For seven weeks ending October 10, 2003, eight rural school districts (chosen to represent all 36 plaintiff districts), in the Abbeville v. State school funding "adequacy" case presented evidence in support of their allegations that the state's school funding system is inadequate and unfair and continues to deny their mostly minority and low-income students an equal educational opportunity.

Parallel to Briggs v. Elliot and Brown v. Board of Education

State circuit court judge Thomas W. Cooper is hearing Abbeville in Clarendon County, South Carolina, the same county where Briggs v. Elliot originated. Briggs was one of three cases from South Carolina, Virginia, and Delaware, that the U.S. Supreme Court decided along with Brown v. Board of Education case (from Kansas) in its landmark 1954 desegregation decision. Like Abbeville, Briggs sought equal educational opportunity.

Many organizations are planning events commemorating the 50th anniversary of the Brown decision in 2004, and federal courts are ending many long-standing desegregation orders.

The Trial

Since the trial began in late July, witnesses from the school districts themselves and high-level officials from the state Department of Education (DOE), as well as a South Carolina business leader, a state senator, and state and national education experts have testified for plaintiffs.
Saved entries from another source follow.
DFT results

With r2SCAN, we obtain for orthorhombic MgPdAuZn in Pmmm, #47 a mean Bader charge (Mg) of 1.62 e, a mean Bader charge (Pd) of -0.83 e, a mean Bader charge (Au) of -1.13 e and a mean Bader charge (Zn) of 0.35 e.
Calculations on Sr5Ti2N6 in C2/c with r2SCAN yield a mean Bader charge (Sr) of 1.46 e, a mean Bader charge (Ti) of 1.87 e and a mean Bader charge (N) of -1.84 e.
With r2SCAN, we obtain for monoclinic Y₄Ni₂Ru in C2/m, #12 a mean Bader charge (Y) of 1.40 e, a mean Bader charge (Ni) of -1.60 e and a mean Bader charge (Ru) of -2.38 e.
Calculations on tetragonal LaCrC in P4/nmm, #129 with r2SCAN+rVV10 yield a mean Bader charge (La) of 0.99 e, a mean Bader charge (Cr) of 0.82 e and a mean Bader charge (C) of -1.81 e.
Calculations on LaWBO6 in P21 with r2SCAN yield a mean Bader charge (La) of 2.32 e, a mean Bader charge (W) of 3.02 e, a mean Bader charge (B) of 2.43 e and a mean Bader charge (O) of -1.30 e.
With r2SCAN, we obtain for monoclinic ThMoTe₂O₉ in C2/c, #15 a mean Bader charge (Th) of 2.92 e, a mean Bader charge (Mo) of 2.74 e, a mean Bader charge (Te) of 2.45 e and a mean Bader charge (O) of -1.17 e.
Calculations on orthorhombic Zr₆CuZn₅ in Immm, #71 with r2SCAN yield a mean Bader charge (Zr) of 1.12 e, a mean Bader charge (Cu) of -1.18 e and a mean Bader charge (Zn) of -1.11 e.
With r2SCAN, we obtain for orthorhombic LaFe₆Al₆ in Immm, #71 a mean Bader charge (La) of 1.23 e, a mean Bader charge (Fe) of -0.89 e and a mean Bader charge (Al) of 0.69 e.
With r2SCAN, we obtain for orthorhombic Sr₂Pd₄Bi₃ in Cmce, #64 a mean Bader charge (Sr) of 1.38 e, a mean Bader charge (Pd) of -0.63 e and a mean Bader charge (Bi) of -0.08 e.
With r2SCAN, we obtain for LaInWO6 in P-31c a mean Bader charge (La) of 2.30 e, a mean Bader charge (In) of 2.00 e, a mean Bader charge (W) of 3.16 e and a mean Bader charge (O) of -1.25 e.
With r2SCAN+U, we obtain for LiMn2F6 in C2 a mean Bader charge (Li) of 0.93 e, a mean Bader charge (Mn) of 1.84 e and a mean Bader charge (F) of -0.77 e.
Calculations on rhombohedral ZnTe₆O₁₃ in R-3, #148 with r2SCAN yield a mean Bader charge (Zn) of 1.45 e, a mean Bader charge (Te) of 2.43 e and a mean Bader charge (O) of -1.23 e.
With r2SCAN, we obtain for monoclinic K₂Pd(NO₃)₄ in P2₁/c, #14 a mean Bader charge (K) of 0.91 e, a mean Bader charge (Pd) of 1.03 e, a mean Bader charge (N) of 0.90 e and a mean Bader charge (O) of -0.54 e.
With r2SCAN, we obtain for rhombohedral BaLa₂Ni₉ in R-3m, #166 a mean Bader charge (Ba) of 1.04 e, a mean Bader charge (La) of 1.20 e and a mean Bader charge (Ni) of -0.38 e.
With r2SCAN, we obtain for GaNbO4 in P2/c a mean Bader charge (Ga) of 2.06 e, a mean Bader charge (Nb) of 2.89 e and a mean Bader charge (O) of -1.24 e.
With r2SCAN, we obtain for cubic Pr₃Sb₅O₁₂ in I-43m, #217 a mean Bader charge (Pr) of 2.27 e, a mean Bader charge (Sb) of 1.89 e and a mean Bader charge (O) of -1.35 e.
With r2SCAN, we obtain for rhombohedral K₂PaTe₃O₁₂ in R-3m, #166 a mean Bader charge (K) of 0.93 e, a mean Bader charge (Pa) of 3.00 e, a mean Bader charge (Te) of 3.32 e and a mean Bader charge (O) of -1.23 e.
Calculations on tetragonal Mg₂Ru₂Ga in P4/mbm, #127 with r2SCAN yield a mean Bader charge (Mg) of 1.56 e, a mean Bader charge (Ru) of -1.50 e and a mean Bader charge (Ga) of -0.12 e.
Calculations on LaY3 in Cmcm with r2SCAN yield a mean Bader charge (La) of 0.00 e and a mean Bader charge (Y) of 0.06 e.
With r2SCAN, we obtain for tetragonal La₂Ni₄ZnSb₃ in P-4m2, #115 a mean Bader charge (La) of 1.53 e, a mean Bader charge (Ni) of -0.43 e, a mean Bader charge (Zn) of 0.01 e and a mean Bader charge (Sb) of -0.45 e.
Calculations on triclinic C₁₀H₁₅N₉Zn in P-1, #2 with r2SCAN+rVV10 yield a mean Bader charge (Zn) of 1.27 e, a mean Bader charge (C) of 0.30 e, a mean Bader charge (N) of -0.59 e and a mean Bader charge (H) of 0.07 e.
Calculations on C12H10N4O3 in P-1 with r2SCAN+rVV10 yield a mean Bader charge (C) of 0.35 e, a mean Bader charge (H) of 0.17 e, a mean Bader charge (O) of -0.76 e and a mean Bader charge (N) of -0.92 e.
With r2SCAN, we obtain for triclinic Bi₆Ti₃RuO₁₈ in P1, #1 a mean Bader charge (Bi) of 2.01 e, a mean Bader charge (Ti) of 2.30 e, a mean Bader charge (Ru) of 2.23 e and a mean Bader charge (O) of -1.18 e.
Calculations on monoclinic SrAlH₄I in C2/m, #12 with r2SCAN yield a mean Bader charge (Sr) of 1.57 e, a mean Bader charge (Al) of 2.30 e, a mean Bader charge (H) of -0.78 e and a mean Bader charge (I) of -0.75 e.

As reported frequently in the Columbia, South Carolina The State newspaper, plaintiff witnesses have reiterated the widely known low test scores and extremely low graduation rates of students in these districts and have spoken to the consequences for these youngsters, "who are not going to have the skills to enter the work force and be productive citizens."
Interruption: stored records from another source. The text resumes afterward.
Simulation summary

Formula & Space group & System & Theory & Remark & top zone-centre optical mode [cm-1] \\
\hline
Al2NP & P3m1 & at 10 GPa & PET-OMat-S (machine-learned potential) & without LO-TO splitting & 699 \\
rhombohedral Ni$_2$Pd$_2$Rh$_3$ & R3m, no. 160 & - & MACE-MPA-0 (machine-learned potential) & without LO-TO splitting & 240 \\
tetragonal TaScO$_4$ & P-4m2, no. 115 & - & GGA-PBE & without LO-TO splitting & 663 \\
vacancy-ordered double perovskite TiRb$_2$Cl$_6$ & - & - & GGA-PBE & without LO-TO splitting & 315 \\
hexagonal SnSSe & P6$_3$mc, no. 186 & biaxially strained by +1.5% in the (0001) plane & PBE+D3 & without LO-TO splitting & 303 \\
cubic Rh$_3$YC & Pm-3m, no. 221 & uniaxially strained by -1.5% along [111] & GGA-PBEsol & without LO-TO splitting & 394 \\
trigonal CdMgPI & P3m1, no. 156 & biaxially strained by -0.5% in the (0001) plane & DFT-LDA & without LO-TO splitting & 400 \\
MgH2SeO5 & C2/c & on the lattice of MgH2SO5 & SevenNet-l3i5 (machine-learned potential) & without LO-TO splitting & 3023 \\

Plaintiffs, represented by Nelson Mullins Riley & Scarborough, have also presented witnesses who have testified about educational programs, such as high-quality preschool, quality teaching, and early literacy interventions, which have proven track records of success and would, plaintiffs contend, greatly improve student outcomes – if the districts had adequate funding to pay for them.

The deputy superintendent in charge of curriculum and testing at the state DOE explained the state's increasingly challenging student learning standards – in English, math, social studies and science – and testified that the state has not given local educators enough guidance on how to teach to the standards, especially in what she described as understaffed rural districts.

"Fact witnesses," such as school district superintendents, curriculum directors, and principals have described difficulties their districts and schools face, including:

devastating teacher turnover due to low salaries and meager benefits
uncertified teachers
buildings in shoddy condition
lack of equipment
overcrowding
growing numbers of ELL students, and
graduation rates that vary between 33% and 57% in the eight districts.

The trial judge has commitments to hear other cases until January 5, 2004, when the Abbeville trial will resume.